The answer must consist of every record, printed exactly as it stands.

(Stored data)
---------------

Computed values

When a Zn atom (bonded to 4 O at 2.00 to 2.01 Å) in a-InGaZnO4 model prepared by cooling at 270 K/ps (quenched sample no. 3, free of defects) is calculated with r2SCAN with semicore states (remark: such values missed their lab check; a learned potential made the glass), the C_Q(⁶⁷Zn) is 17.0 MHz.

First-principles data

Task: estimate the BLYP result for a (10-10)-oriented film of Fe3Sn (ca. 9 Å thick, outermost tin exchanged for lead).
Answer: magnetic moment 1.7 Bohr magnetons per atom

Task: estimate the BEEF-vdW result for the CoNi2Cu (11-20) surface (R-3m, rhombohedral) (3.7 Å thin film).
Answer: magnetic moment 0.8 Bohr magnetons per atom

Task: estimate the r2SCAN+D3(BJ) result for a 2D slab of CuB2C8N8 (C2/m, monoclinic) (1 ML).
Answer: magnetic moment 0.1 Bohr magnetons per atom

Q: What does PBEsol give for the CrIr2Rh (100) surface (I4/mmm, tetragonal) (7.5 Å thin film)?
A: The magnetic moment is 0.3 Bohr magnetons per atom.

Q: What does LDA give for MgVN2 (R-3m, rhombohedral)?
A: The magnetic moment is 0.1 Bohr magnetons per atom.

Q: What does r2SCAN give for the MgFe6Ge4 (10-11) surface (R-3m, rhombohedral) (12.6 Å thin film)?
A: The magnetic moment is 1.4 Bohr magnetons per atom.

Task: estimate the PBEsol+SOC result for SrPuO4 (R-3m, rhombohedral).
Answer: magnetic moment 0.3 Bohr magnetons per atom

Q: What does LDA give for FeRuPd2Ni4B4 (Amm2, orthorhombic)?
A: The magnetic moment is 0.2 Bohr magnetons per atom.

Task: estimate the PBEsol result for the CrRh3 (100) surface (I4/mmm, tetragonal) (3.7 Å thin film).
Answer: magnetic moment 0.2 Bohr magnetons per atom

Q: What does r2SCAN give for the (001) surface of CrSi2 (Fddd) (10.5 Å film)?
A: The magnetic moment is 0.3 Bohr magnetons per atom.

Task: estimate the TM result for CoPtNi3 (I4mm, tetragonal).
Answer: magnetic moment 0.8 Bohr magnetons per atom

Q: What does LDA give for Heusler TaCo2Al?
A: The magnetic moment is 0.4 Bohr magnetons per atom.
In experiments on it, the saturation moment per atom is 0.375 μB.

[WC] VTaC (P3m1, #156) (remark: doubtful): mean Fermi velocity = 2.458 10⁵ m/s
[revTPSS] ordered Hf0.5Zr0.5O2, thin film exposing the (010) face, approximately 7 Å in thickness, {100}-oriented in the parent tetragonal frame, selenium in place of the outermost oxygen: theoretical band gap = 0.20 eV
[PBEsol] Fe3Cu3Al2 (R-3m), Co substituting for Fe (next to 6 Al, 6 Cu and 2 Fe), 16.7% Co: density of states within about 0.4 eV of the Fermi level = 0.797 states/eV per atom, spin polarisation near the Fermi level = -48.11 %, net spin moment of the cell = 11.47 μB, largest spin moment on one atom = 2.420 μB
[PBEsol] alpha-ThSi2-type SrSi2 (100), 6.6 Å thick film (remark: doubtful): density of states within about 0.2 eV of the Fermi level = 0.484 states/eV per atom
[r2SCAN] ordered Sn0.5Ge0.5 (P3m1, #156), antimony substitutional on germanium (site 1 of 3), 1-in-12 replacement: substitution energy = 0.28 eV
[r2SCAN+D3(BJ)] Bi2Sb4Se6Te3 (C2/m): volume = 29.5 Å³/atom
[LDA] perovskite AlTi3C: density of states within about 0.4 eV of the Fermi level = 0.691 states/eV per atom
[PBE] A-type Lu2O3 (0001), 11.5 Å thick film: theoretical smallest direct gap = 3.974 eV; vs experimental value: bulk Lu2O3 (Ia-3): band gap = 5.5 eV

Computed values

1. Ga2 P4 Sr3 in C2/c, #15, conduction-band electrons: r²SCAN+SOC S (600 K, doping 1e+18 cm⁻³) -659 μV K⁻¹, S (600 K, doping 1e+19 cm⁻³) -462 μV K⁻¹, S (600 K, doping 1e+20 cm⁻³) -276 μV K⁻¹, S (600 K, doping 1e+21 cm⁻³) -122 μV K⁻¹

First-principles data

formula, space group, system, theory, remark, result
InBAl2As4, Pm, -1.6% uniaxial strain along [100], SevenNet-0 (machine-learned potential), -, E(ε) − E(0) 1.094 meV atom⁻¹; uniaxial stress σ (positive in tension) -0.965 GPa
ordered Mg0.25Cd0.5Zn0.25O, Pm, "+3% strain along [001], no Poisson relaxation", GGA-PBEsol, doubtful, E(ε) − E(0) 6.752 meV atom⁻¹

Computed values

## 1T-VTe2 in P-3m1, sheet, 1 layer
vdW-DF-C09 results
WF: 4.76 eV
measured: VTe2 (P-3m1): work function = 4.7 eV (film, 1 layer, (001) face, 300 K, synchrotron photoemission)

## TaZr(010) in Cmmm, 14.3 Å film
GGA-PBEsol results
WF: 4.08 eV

---------------

▸ **The completed task**:
Computed values

When a Zn atom (bonded to 4 O at 2.00 to 2.01 Å) in a-InGaZnO4 model prepared by cooling at 270 K/ps (quenched sample no. 3, free of defects) is calculated with r2SCAN with semicore states (remark: such values missed their lab check; a learned potential made the glass), the C_Q(⁶⁷Zn) is 17.0 MHz.

First-principles data

Task: estimate the BLYP result for a (10-10)-oriented film of Fe3Sn (ca. 9 Å thick, outermost tin exchanged for lead).
Answer: magnetic moment 1.7 Bohr magnetons per atom

Task: estimate the BEEF-vdW result for the CoNi2Cu (11-20) surface (R-3m, rhombohedral) (3.7 Å thin film).
Answer: magnetic moment 0.8 Bohr magnetons per atom

Task: estimate the r2SCAN+D3(BJ) result for a 2D slab of CuB2C8N8 (C2/m, monoclinic) (1 ML).
Answer: magnetic moment 0.1 Bohr magnetons per atom

Q: What does PBEsol give for the CrIr2Rh (100) surface (I4/mmm, tetragonal) (7.5 Å thin film)?
A: The magnetic moment is 0.3 Bohr magnetons per atom.

Q: What does LDA give for MgVN2 (R-3m, rhombohedral)?
A: The magnetic moment is 0.1 Bohr magnetons per atom.

Q: What does r2SCAN give for the MgFe6Ge4 (10-11) surface (R-3m, rhombohedral) (12.6 Å thin film)?
A: The magnetic moment is 1.4 Bohr magnetons per atom.

Task: estimate the PBEsol+SOC result for SrPuO4 (R-3m, rhombohedral).
Answer: magnetic moment 0.3 Bohr magnetons per atom

Q: What does LDA give for FeRuPd2Ni4B4 (Amm2, orthorhombic)?
A: The magnetic moment is 0.2 Bohr magnetons per atom.

Task: estimate the PBEsol result for the CrRh3 (100) surface (I4/mmm, tetragonal) (3.7 Å thin film).
Answer: magnetic moment 0.2 Bohr magnetons per atom

Q: What does r2SCAN give for the (001) surface of CrSi2 (Fddd) (10.5 Å film)?
A: The magnetic moment is 0.3 Bohr magnetons per atom.

Task: estimate the TM result for CoPtNi3 (I4mm, tetragonal).
Answer: magnetic moment 0.8 Bohr magnetons per atom

Q: What does LDA give for Heusler TaCo2Al?
A: The magnetic moment is 0.4 Bohr magnetons per atom.
In experiments on it, the saturation moment per atom is 0.375 μB.

[WC] VTaC (P3m1, #156) (remark: doubtful): mean Fermi velocity = 2.458 10⁵ m/s
[revTPSS] ordered Hf0.5Zr0.5O2, thin film exposing the (010) face, approximately 7 Å in thickness, {100}-oriented in the parent tetragonal frame, selenium in place of the outermost oxygen: theoretical band gap = 0.20 eV
[PBEsol] Fe3Cu3Al2 (R-3m), Co substituting for Fe (next to 6 Al, 6 Cu and 2 Fe), 16.7% Co: density of states within about 0.4 eV of the Fermi level = 0.797 states/eV per atom, spin polarisation near the Fermi level = -48.11 %, net spin moment of the cell = 11.47 μB, largest spin moment on one atom = 2.420 μB
[PBEsol] alpha-ThSi2-type SrSi2 (100), 6.6 Å thick film (remark: doubtful): density of states within about 0.2 eV of the Fermi level = 0.484 states/eV per atom
[r2SCAN] ordered Sn0.5Ge0.5 (P3m1, #156), antimony substitutional on germanium (site 1 of 3), 1-in-12 replacement: substitution energy = 0.28 eV
[r2SCAN+D3(BJ)] Bi2Sb4Se6Te3 (C2/m): volume = 29.5 Å³/atom
[LDA] perovskite AlTi3C: density of states within about 0.4 eV of the Fermi level = 0.691 states/eV per atom
[PBE] A-type Lu2O3 (0001), 11.5 Å thick film: theoretical smallest direct gap = 3.974 eV; vs experimental value: bulk Lu2O3 (Ia-3): band gap = 5.5 eV

Computed values

1. Ga2 P4 Sr3 in C2/c, #15, conduction-band electrons: r²SCAN+SOC S (600 K, doping 1e+18 cm⁻³) -659 μV K⁻¹, S (600 K, doping 1e+19 cm⁻³) -462 μV K⁻¹, S (600 K, doping 1e+20 cm⁻³) -276 μV K⁻¹, S (600 K, doping 1e+21 cm⁻³) -122 μV K⁻¹

First-principles data

formula, space group, system, theory, remark, result
InBAl2As4, Pm, -1.6% uniaxial strain along [100], SevenNet-0 (machine-learned potential), -, E(ε) − E(0) 1.094 meV atom⁻¹; uniaxial stress σ (positive in tension) -0.965 GPa
ordered Mg0.25Cd0.5Zn0.25O, Pm, "+3% strain along [001], no Poisson relaxation", GGA-PBEsol, doubtful, E(ε) − E(0) 6.752 meV atom⁻¹

Computed values

## 1T-VTe2 in P-3m1, sheet, 1 layer
vdW-DF-C09 results
WF: 4.76 eV
measured: VTe2 (P-3m1): work function = 4.7 eV (film, 1 layer, (001) face, 300 K, synchrotron photoemission)

## TaZr(010) in Cmmm, 14.3 Å film
GGA-PBEsol results
WF: 4.08 eV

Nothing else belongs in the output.